*Work item*
Please list every war that is mentioned by name in the text about Roosevelt, Vidal, Reagan and Buckley, in order of first mention.

*Source document*
Roosevelt, Vidal; Reagan, Buckley

 

  

 

The two modern political traditions of our country are liberalism and conservatism, and they can be characterized by Franklin Delano Roosevelt and Ronald Reagan, respectively. These two men established standards of excellence that politicians now aspire to. Gore Vidal and William Buckley Jr. are two of the most significant political commentators of the last century, and for the most part, they judge politicians on how they stack up compared to the traditions as represented by the two. For Vidal, not a single president has even come close to Roosevelt’s production and leadership, and for Buckley, Reagan remains the epitome and exemplar of conservatism.

 

Franklin Delano Roosevelt, otherwise known as FDR, presided over one of the most turbulent phases of American history. Roosevelt was born into the two most distinguished families of New York at the time, the Roosevelts and the Delanos. Ulysses S. Grant and Calvin Coolidge were notable members of the latter family, and Theodore Roosevelt was a prominent representative of the former. Roosevelt led the country through the Great Depression and World War II, two ordeals that an overwhelming percentage of historians agree were among the three greatest challenges that America has ever faced (along with the Civil War).

 

Roosevelt entered the international political scene at one of its most chaotic times. Europe had been devastated by World War I. In the Weimer Republic, for example, inflation destroyed the reputation of the government; Germans lost faith in their leaders when hyperinflation hit and their life savings became nearly worthless. As John Maynard Keynes, an economist during the time period stated, “The various belligerent Governments, unable, or too timid or too short-sighted to secure from loans or taxes the resources they required, have printed notes for the balance.”  The countries of Europe lost millions of acres of farmland during World War I, and entire manufacturing districts in England and Germany were decimated.

*Data supplied*

Calculated properties

r2SCAN+U predicts that Li4CuMn3(PO4)4 (space group Pm) has a Cu 3d electron count per atom (filled states) of 9.2, a centre of gravity of the occupied Cu 3d states with respect to the top of the valence band of -2.53 eV, a Mn 3d electron count per atom (filled states) of 5.2, a centre of gravity of the occupied Mn 3d states with respect to the top of the valence band of -2.41 eV, a P 3p electron count per atom (filled states) of 1.1 and a centre of gravity of the occupied P 3p states with respect to the top of the valence band of -6.72 eV.
r²SCAN predicts that CoGaAl (space group Pnma) has an Al 3p electron count per atom (filled states) of 2.0 and a normalized first moment of the occupied Al 3p projected density of states about E_F of -3.87 eV.
r²SCAN predicts that Sc6IrTe2 (space group P-62m) has a Sc 3d electron count per atom (filled states) of 1.9, a normalized first moment of the occupied Sc 3d projected density of states about E_F of -1.74 eV, an Ir 5d electron count per atom (filled states) of 8.1, a normalized first moment of the occupied Ir 5d projected density of states about E_F of -3.18 eV, a Te 5s electron count per atom (filled states) of 1.7 and a normalized first moment of the occupied Te 5s projected density of states about E_F of -12.84 eV.
r2SCAN+rVV10 predicts that GdPtBi (space group F-43m) has a Bi 6s electron count per atom (filled states) of 1.7, a normalized first moment of the occupied Bi 6s projected density of states about E_F of -11.65 eV, a Bi 6p electron count per atom (filled states) of 3.5 and a normalized first moment of the occupied Bi 6p projected density of states about E_F of -3.27 eV.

Calculated properties

r2SCAN+rVV10 gives (Y, Ta) co-doped anatase TiO2 (1 Y_Ti + 1 Ta_Ti in 8 f.u.) (most stable configuration found, fully relaxed cell, P1 symmetry) (remark: not checked against measurements) a shortest lattice constant of 3.785 Å, a middle lattice constant of 3.846 Å, a longest lattice constant of 10.096 Å, a volume per formula unit of 36.74 Å³ and a largest displacement from an ideal site of 0.55 Å. r2SCAN-D4//ωB97X-D3(BJ) gives the gas-phase ion-pair formation e⁻ + n-C4F9 → CF3CF2CF2CF⁺ (rearranged) + F⁻ + e⁻ (parent molecule: nonafluorobutyl radical) (remark: not checked against measurements) a thermochemical threshold energy at 0 K of 10.74 eV. ωB97M-V//ωB97X-D3(BJ) predicts that gaseous MoCp(CO) (name: carbonyl(cyclopentadienyl)molybdenum) (remark: a ground state's spin is unsure) has a Mo 4d share of the orbital emptied by vertical ionization of 72 %, a C 2p share of the orbital emptied by vertical ionization of 14 %, a O 2p share of the orbital emptied by vertical ionization of 10 % and a root-mean-square radius of the orbital emptied by vertical ionization of 1.7 Å. DFT-PBEsol gives vacancy-compensated Sr-doped Pca2₁ ZrO2, Sr on 3.12% of cation sites and vacancies on 1.56% of O sites ((111) film, ε_xx = ε_yy = -2%, single SQS cell (Zr31SrO63)) (remark: not checked against measurements) a lattice constant a of 5.222 Å, a lattice constant b of 5.021 Å and a lattice constant c of 5.062 Å. HSE06 on r2SCAN+rVV10 geometries gives a freestanding ZrO2 membrane with (110) faces and 6 cation layers, derived from the tetragonal P42/nmc polymorph (Miller indices refer to a 3.6 × 3.6 × 5.2 Å cell, 1 O per 26 Å² cell on each surface replaced by 2 Cl each) (remark: not checked against measurements; it may have no barrier to the lower form; only metastable; the k-mesh can miss a band edge) an ionisation energy (face with the higher vacuum level) of 8.35 eV, an ionisation energy (face with the lower vacuum level) of 8.33 eV, an electron affinity (face with the higher vacuum level) of 4.07 eV, an electron affinity (face with the lower vacuum level) of 4.05 eV and a theoretical band gap (counting any surface states) of 4.28 eV. transition-state theory on RPBE//r2SCAN+rVV10 gives the etch step (*N)ZrF3 + H2O(g) → *NH + ZrF3(OH)(g) (H2O breaking the last Zr-N back bond; once the site has reacted with 2 HF; Zr in place of the reacting Si atom; the site also has a dative bond to *NH2) on β-Si3N4(0001) with NH2 and NH coverages of 6.0 and 6.0 nm⁻² (in-plane cell area of 1.50 nm²) (remark: r2SCAN+rVV10 missed its lab check on barriers; the products lie above the transition state) a log10 of the rate of crossing the barrier in s⁻¹ (from the gas at 1 Torr, per free site, 25 °C) of -10.2, a log10 of the rate of crossing the barrier in s⁻¹ (from the gas at 1 Torr, per free site, 250 °C) of -5.3 and a log10 of the rate of crossing the barrier in s⁻¹ (from the gas at 1 Torr, per free site, 600 °C) of -2.7. optB88-vdW//rev-vdW-DF2 predicts that the elementary step Co(C2H4)Cl* + * → CoCl* + C2H4* on Co(0001) (remark: this method puts whole depositions too far uphill) has a reaction energy (each species adsorbed separately) of 0.24 eV. ωB97M-V//r2SCAN+rVV10 gives MgCp2 adsorbed on a free monolayer of MoS2 (coverage 0.72 per nm², intact) (remark: not checked against measurements) an adsorption energy (negative if bound) of -0.62 eV.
We ran DLPNO-CCSD(T)/CBS//B3LYP-D4 plus ωB97M-V/SMD solvation on the reaction producing Sn(OH)4 plus ZnF(OH)(H2O)2 from Zn(OH)(OSn(OH)3)(H2O)2 and HF in aqueous medium (un-ionized molecules at 1 M in pure water, without explicit solvation) (remark: checked against only a few measurements; the continuum hydrates HF too weakly) and found that its G(products) − G(reactants) at 25 °C is -50.6 kJ mol⁻¹.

| Compound | Space group | Functional | per-atom electron population of the occupied Zr(4d) states | Occupied Zr 4d band center relative to the Fermi level [eV] | per-atom electron population of the occupied Ta(5d) states | Occupied Ta 5d band center relative to the Fermi level [eV] | per-atom electron population of the occupied Ni(3d) states | Occupied Ni 3d band center relative to the Fermi level [eV] |
|---|---|---|---|---|---|---|---|---|
| orthorhombic ZrTaNi2 | Amm2 | r2SCAN | 3.2 | -2.61 | 4.0 | -2.59 | 8.7 | -2.74 |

*Task output*
- World War II
- the Civil War
- World War I